Rastipishe et al. (2026) Water-Driven Soil Erosion in Iran’s Agricultural Lands: A Nationwide Synthesis of Drivers, Impacts and Management

Identification

• Journal: Earth Systems and Environment
• Year: 2026
• Date: 2026-02-25
• Authors: Bahare Rastipishe, Saeedreza Moazeni, Ali Salajegheh, A. Cerda
• DOI: 10.1007/s41748-026-01073-y

Research Groups

• Department of Reclamation of Arid and Mountainous Regions, University of Tehran, Tehran, Iran
• Soil Erosion and Degradation Research Group, Department of Geography, University of Valencia, Valencia, Spain

Short Summary

This systematic review synthesizes evidence from 399 peer-reviewed studies to evaluate the drivers, impacts, assessment, and management of water-driven soil erosion across Iran's agricultural lands.
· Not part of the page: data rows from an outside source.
# Properties predicted by machine learning for real and hypothetical materials (not first-principles results)

We ran ML-r2SCAN meta-GGA on hexagonal Co6IrPt (P-6m2, no. 187) and found that its bulk modulus is 232 GPa.

When neutral V(Sr) in triclinic Sr2Ru7O18 (P-1, no. 2) (Sr-rich) is calculated with ML-r2SCAN meta-GGA, the formation energy is 8.20 eV.

We ran ML-HSE06 hybrid DFT on rhombohedral V3Sc4P9 (R3m, no. 160) and found that its estimated band gap is 0.00 eV.

We ran ML-r2SCAN+rVV10 on glassy Al12Te26S62 (remark: a learned potential made the glass) and found that its formation energy is -0.25 eV/atom.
amorphous SiO₂/HfO₂ gate stack with 75% Ba–25% Sc oxide dipole layer / ML-r2SCAN (remark: a learned potential made the glass; this method failed a lab check; the HfO2 is largely crystalline) / threshold shift -1.135 V
amorphous SiO2/HfO2 with an oxide layer of 75% W and 25% Gd / ML-r2SCAN (remark: a learned potential made the glass; this method failed a lab check; the HfO2 is largely crystalline) / threshold shift -0.224 V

Neural-network predictions for known or invented materials (not first-principles results):

crystal  space group  functional  predicted band gap Eg [eV]
La3LuO6  Pmna  ML-r2SCAN+rVV10  3.9
La₄Ge₃  I-43d  ML-PBEsol  0.0
Mg3ZnAg5Pd18Rh  P4/mmm  ML-r2SCAN  0.0
neptunyl(VI) fluoride (NpO₂F₂)  R-3m  ML-r2SCAN  1.1
Cu₂MnTe₄  Imma  ML-r2SCAN  0.0
GdGa₇As₇N  F-43m  ML-r2SCAN+rVV10  0.1
K16YMg14Tl22Ag  Amm2  ML-r2SCAN  0.0
Nb2CrGa6  C222  ML-r2SCAN  0.0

Sc3Ni2Ga3 (P-62m) by ML-r2SCAN → bare plasma frequency ωpl 4.32 eV
MgZn2Sn5 (Imm2) by ML-r2SCAN → bare plasma frequency ωpl 6.79 eV
TiTa2Se6 (C2/m) by ML-r2SCAN+rVV10 → bare plasma frequency ωpl 3.31 eV
RbZr3UTe7 (Pmma) by ML-r2SCAN+rVV10 → bare plasma frequency ωpl 1.73 eV
NiBa (P-6m2) by ML-r2SCAN → bare plasma frequency ωpl 2.37 eV
CrFeCoGe (I-4m2) by ML-r2SCAN → bare plasma frequency ωpl 2.97 eV
W6Mo5Cr (P-1) by ML-r2SCAN → bare plasma frequency ωpl 5.97 eV
La20Al3Tl2Si3Pt18 (Pmmn) by ML-r2SCAN → bare plasma frequency ωpl 2.03 eV
In3AlPb (P2_1/m) by ML-r2SCAN → bare plasma frequency ωpl 6.38 eV
Sr2GaCu (Amm2) by ML-r2SCAN → bare plasma frequency ωpl 3.43 eV
ZrTi3Os2 (P4/mmm) by ML-r2SCAN → bare plasma frequency ωpl 3.98 eV
TaCoAu2 (P4mm) by ML-r2SCAN → bare plasma frequency ωpl 4.02 eV
FeCuAsI (P4/mmm) by ML-r2SCAN+rVV10 → bare plasma frequency ωpl 2.11 eV
Sr4Tm3Ge (Pmm2) by ML-r2SCAN → bare plasma frequency ωpl 1.48 eV
BaY7Zn2Ge3 (P-4m2) by ML-r2SCAN → bare plasma frequency ωpl 1.70 eV
Hf3Te3O2 (Immm) by ML-r2SCAN, from the Fermi surface → average plasma frequency 2.77 eV
NiCu2Zn6 (P-3m1) by ML-r2SCAN → bare plasma frequency ωpl 7.62 eV
Mg4Zn2Sn2Ge4Pt3 (P4/mmm) by ML-r2SCAN → bare plasma frequency ωpl 4.86 eV
LuTi2Ga5Fe (P21/c) by ML-r2SCAN, from the Fermi surface → average plasma frequency 2.01 eV
ZnMgHg (P63/mmc) by ML-r2SCAN+rVV10, from the Fermi surface → average plasma frequency 7.72 eV
Y2MgCrC2N2 (P6_3/mmc) by ML-r2SCAN → bare plasma frequency ωpl 1.82 eV
BaSrAl2Ag4 (P4/mmm) by ML-r2SCAN → bare plasma frequency ωpl 4.76 eV
Hf6MnSb2 (P-62m) by ML-r2SCAN → bare plasma frequency ωpl 2.48 eV
Nb6MnIn (P4/mmm) by ML-r2SCAN → bare plasma frequency ωpl 3.48 eV
SrRu2Bi2 (P2_1/m) by ML-r2SCAN+rVV10 → bare plasma frequency ωpl 2.87 eV
CaPd2Mg3 (Pmc2_1) by ML-r2SCAN+rVV10 → bare plasma frequency ωpl 4.75 eV
Ba2SrTl7Zn (Pmc2_1) by ML-r2SCAN → bare plasma frequency ωpl 2.99 eV
ZrTa6C3S6 (C2/m) by ML-r2SCAN → bare plasma frequency ωpl 3.82 eV
Zr4Ti2In4Sn (P2/m) by ML-r2SCAN → bare plasma frequency ωpl 2.24 eV
Ta2Re (I4/mmm) by ML-r2SCAN → bare plasma frequency ωpl 5.99 eV
PrRhSn3 (I4mm) by ML-r2SCAN → bare plasma frequency ωpl 3.52 eV
Ni26RhPt50Cu (P3) by ML-r2SCAN → bare plasma frequency ωpl 3.61 eV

Values estimated by a neural network for possibly hypothetical materials:

When Sc9Si2O15(CH3)2(BO3) [P-3, no. 147] is calculated with ML-r2SCAN+U+rVV10, the estimated band gap is 3.5 eV.

When the (001) surface of Ir3Pt [I4/mcm] is calculated with ML-r2SCAN, the surface energy is 2.7 J/m².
Predictions of a model fitted to DFT for real and hypothetical materials.

Compound	Symmetry	Method	m$_e$* in the ab plane [m_e]
Rb$_2$AuF$_6$	P4$_2$/mnm	ML-r2SCAN+U	15.3
Mn3As4O6F6	R3m	ML-r2SCAN+U	0.96
K$_3$ReH$_8$	I-42m	ML-r²SCAN	1.67
NaLiAlH5	P4/mmm	ML-r²SCAN	0.44
K$_4$RuO$_4$	I4/m	ML-r²SCAN	23.9
FrBr$_2$	I4/mmm	ML-r2SCAN+rVV10	7.0
erbium disilicate (Er$_2$Si$_2$O$_7$)	P4$_1$2$_1$2	ML-r²SCAN	0.52
KYCr$_2$O$_8$	P-3m1	ML-r²SCAN	1.57
Cs2OsBrCl5	I4mm	ML-r2SCAN+rVV10	16.2
Al$_{16}$H$_8$O$_{10}$P$_2$	I4$_1$22	ML-r2SCAN+rVV10	1.37
Na$_4$Si$_2$Ge$_3$O$_{12}$	R-3c	ML-r²SCAN	0.43
RbNa$_4$Be$_4$H$_{12}$AuBr$_4$	R32	ML-r2SCAN+rVV10	1.30
MgMoO4	I41/a	ML-r²SCAN	2.24
SrCo(SeO$_4$)$_2$	R-3	ML-r2SCAN+U	0.49
tetragonal FeIrNb2Sb2	I-42d	ML-r²SCAN	0.76
Al$_2$SnAs$_2$	P3	ML-r2SCAN+rVV10	0.38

Within ML-HSE06, a substitutional Cl impurity at the S site in BaS$_2$ (space group I4/mcm) (remark: further charges may be stable) is found to have a charge-state transition level (+/0) referenced to the VBM of 0.58 eV.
# ML estimates for known or invented materials (not calculations)

Calculations on In4Rh2Ca3 (space group C2/m) with ML-DFT-r2SCAN yield an elastic constant (C12) of 47 GPa.
With ML-DFT-r2SCAN, we obtain for Pd6Sr2GeAs (space group R-3m) an elastic constant (C12) of 70 GPa.
With ML-r2SCAN+U, we obtain for RuCrF6 (space group P-1) an elastic constant (C12) of 11 GPa.
Calculations on MnY2Cr2S6 (space group C2/m) with ML-DFT-r2SCAN yield an elastic constant (C12) of 45 GPa.
Calculations on Na4Ag3Mg (space group R-3m) with ML-DFT-r2SCAN yield an elastic constant (C12) of 19 GPa.
With ML-DFT-r2SCAN, we obtain for Ir2Pt4Ca (space group I4/mmm) an elastic constant (C12) of 185 GPa.
With ML-DFT-r2SCAN, we obtain for SeGaIrZn2 (space group P3221) an elastic constant (C12) of 81 GPa.
With ML-DFT-r2SCAN, we obtain for Sn2La6BO (space group Fm-3m) an elastic constant (C12) of 31 GPa.
Calculations on Al2AuPd8 (space group C2/m) with ML-DFT-r2SCAN yield an elastic constant (C12) of 146 GPa.
With ML-DFT-r2SCAN, we obtain for Al21Sn14Ir5 (space group Immm) an elastic constant (C12) of 57 GPa.
With ML-DFT-r2SCAN, we obtain for In2HgCu2Se5 (space group Cm) an elastic constant (C12) of 37 GPa.
With ML-DFT-r2SCAN, we obtain for strontium niobium oxynitride (SrNbO2N) (space group Pmc21) an elastic constant (C12) of 93 GPa.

{"formula": "NiB on InGaP2(110)", "xc": "ML-r2SCAN with HSE06 band edges", "remark": "this method failed a lab check", "electron barrier [eV]": 0.8}
{"formula": "pentatantalum trisilicide–boron arsenide (110) interface", "xc": "ML-r2SCAN with HSE06 band edges", "remark": "this method failed a lab check", "electron barrier [eV]": 1.4}
{"formula": "Mg2La–AlGaSb2 (001) interface", "xc": "ML-r2SCAN with HSE06 band edges", "remark": "this method failed a lab check", "electron barrier [eV]": 0.2}
{"formula": "Pt5Ga3–aluminum phosphide (110) interface", "xc": "ML-r2SCAN with HSE06 band edges", "remark": "this method failed a lab check", "electron barrier [eV]": 0.9}
{"formula": "TiCu2Al–AlGaAs2 (001) interface", "xc": "ML-r2SCAN with HSE06 band edges", "remark": "this method failed a lab check", "electron barrier [eV]": 0.7}
{"formula": "platinum dialuminide–aluminum arsenide (001) interface", "xc": "ML-r2SCAN with HSE06 band edges", "remark": "this method failed a lab check", "electron barrier [eV]": 0.9}
{"formula": "iridium–c-BN (110) interface", "xc": "ML-r2SCAN with HSE06 band edges", "remark": "this method failed a lab check", "electron barrier [eV]": 3.3}
{"formula": "Zr5Te4–indium phosphide (100) interface", "xc": "ML-r2SCAN with HSE06 band edges", "remark": "this method failed a lab check", "electron barrier [eV]": 0.3}
{"formula": "PtSb–cadmium sulfide (000-1) interface", "xc": "ML-r2SCAN with HSE06 band edges", "remark": "this method failed a lab check", "electron barrier [eV]": 0.6}
{"formula": "Ta2AlC–4H-SiC (0001) interface", "xc": "ML-r2SCAN with HSE06 band edges", "remark": "this method failed a lab check", "electron barrier [eV]": 0.2}
{"formula": "Ta3B4–In2AsP (110) interface", "xc": "ML-r2SCAN with HSE06 band edges", "remark": "this method failed a lab check", "electron barrier [eV]": -0.1}
{"formula": "YPd3–gallium nitride (10-10) interface", "xc": "ML-r2SCAN with HSE06 band edges", "remark": "this method failed a lab check", "electron barrier [eV]": 1.0}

# Machine-learning estimates for possibly hypothetical materials

Hf2Pd on top of GaN (10-10) by ML-DFT (r2SCAN) -> interface energy -0.54 J/m²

It reveals a mean annual soil erosion rate of 16.5 t ha⁻¹ yr⁻¹ nationwide, underscoring the critical need for integrated, climate-resilient management strategies.

Objective

• To identify dominant natural and anthropogenic drivers of water-induced soil erosion across Iran.
• To clarify the documented impacts of erosion on soil properties, agricultural productivity, and water resources.
• To critically evaluate the context-specific effectiveness of conservation and mitigation strategies for soil erosion in Iran.

Study Configuration

• Spatial Scale: Nationwide (Iran), country-scale, regional, watershed, field, and plot scales.
• Temporal Scale: Literature review up to 2024, analyzing long-term trends, annual, seasonal, and decadal changes.

Methodology and Data

• Models used: Universal Soil Loss Equation (USLE), Revised Universal Soil Loss Equation (RUSLE), Water Erosion Prediction Project (WEPP), G2 model, Artificial Neural Network (ANN), Random Forest (RF), Support Vector Machine (SVM), Multiple Linear Regression (MLR), ICONA–AHP.
• Data sources: Systematic review of 399 English peer-reviewed articles from Scopus and Web of Science databases, satellite remote sensing (Sentinel-2 MSI, Landsat 8, SRTM, ASTER), Geographic Information Systems (GIS), field measurements (erosion plots, rainfall simulation, sediment sampling), Unmanned Aerial Vehicle (UAV) platforms, Structure-from-Motion (SfM) techniques, and bibliometric analysis (VOSviewer, RStudio).

Main Results

• Iran experiences a mean annual soil erosion rate of approximately 16.5 t ha⁻¹ yr⁻¹, leading to an estimated 2.7 billion tons of soil loss per year nationwide.
• Dominant natural drivers include high-intensity rainfall events, steep slopes (≥ 15–25%), erodible calcareous soils, and low soil organic carbon content.
• Key human-induced factors accelerating erosion are intensive tillage, crop residue removal, overgrazing, irrigation mismanagement, and land-use conversion.
• Impacts include significant declines in soil organic carbon (up to 53%) and nutrient stocks, increased agricultural production costs (estimated at 12.8 billion US dollars annually), sedimentation of water channels and reservoirs, and pollution of water resources.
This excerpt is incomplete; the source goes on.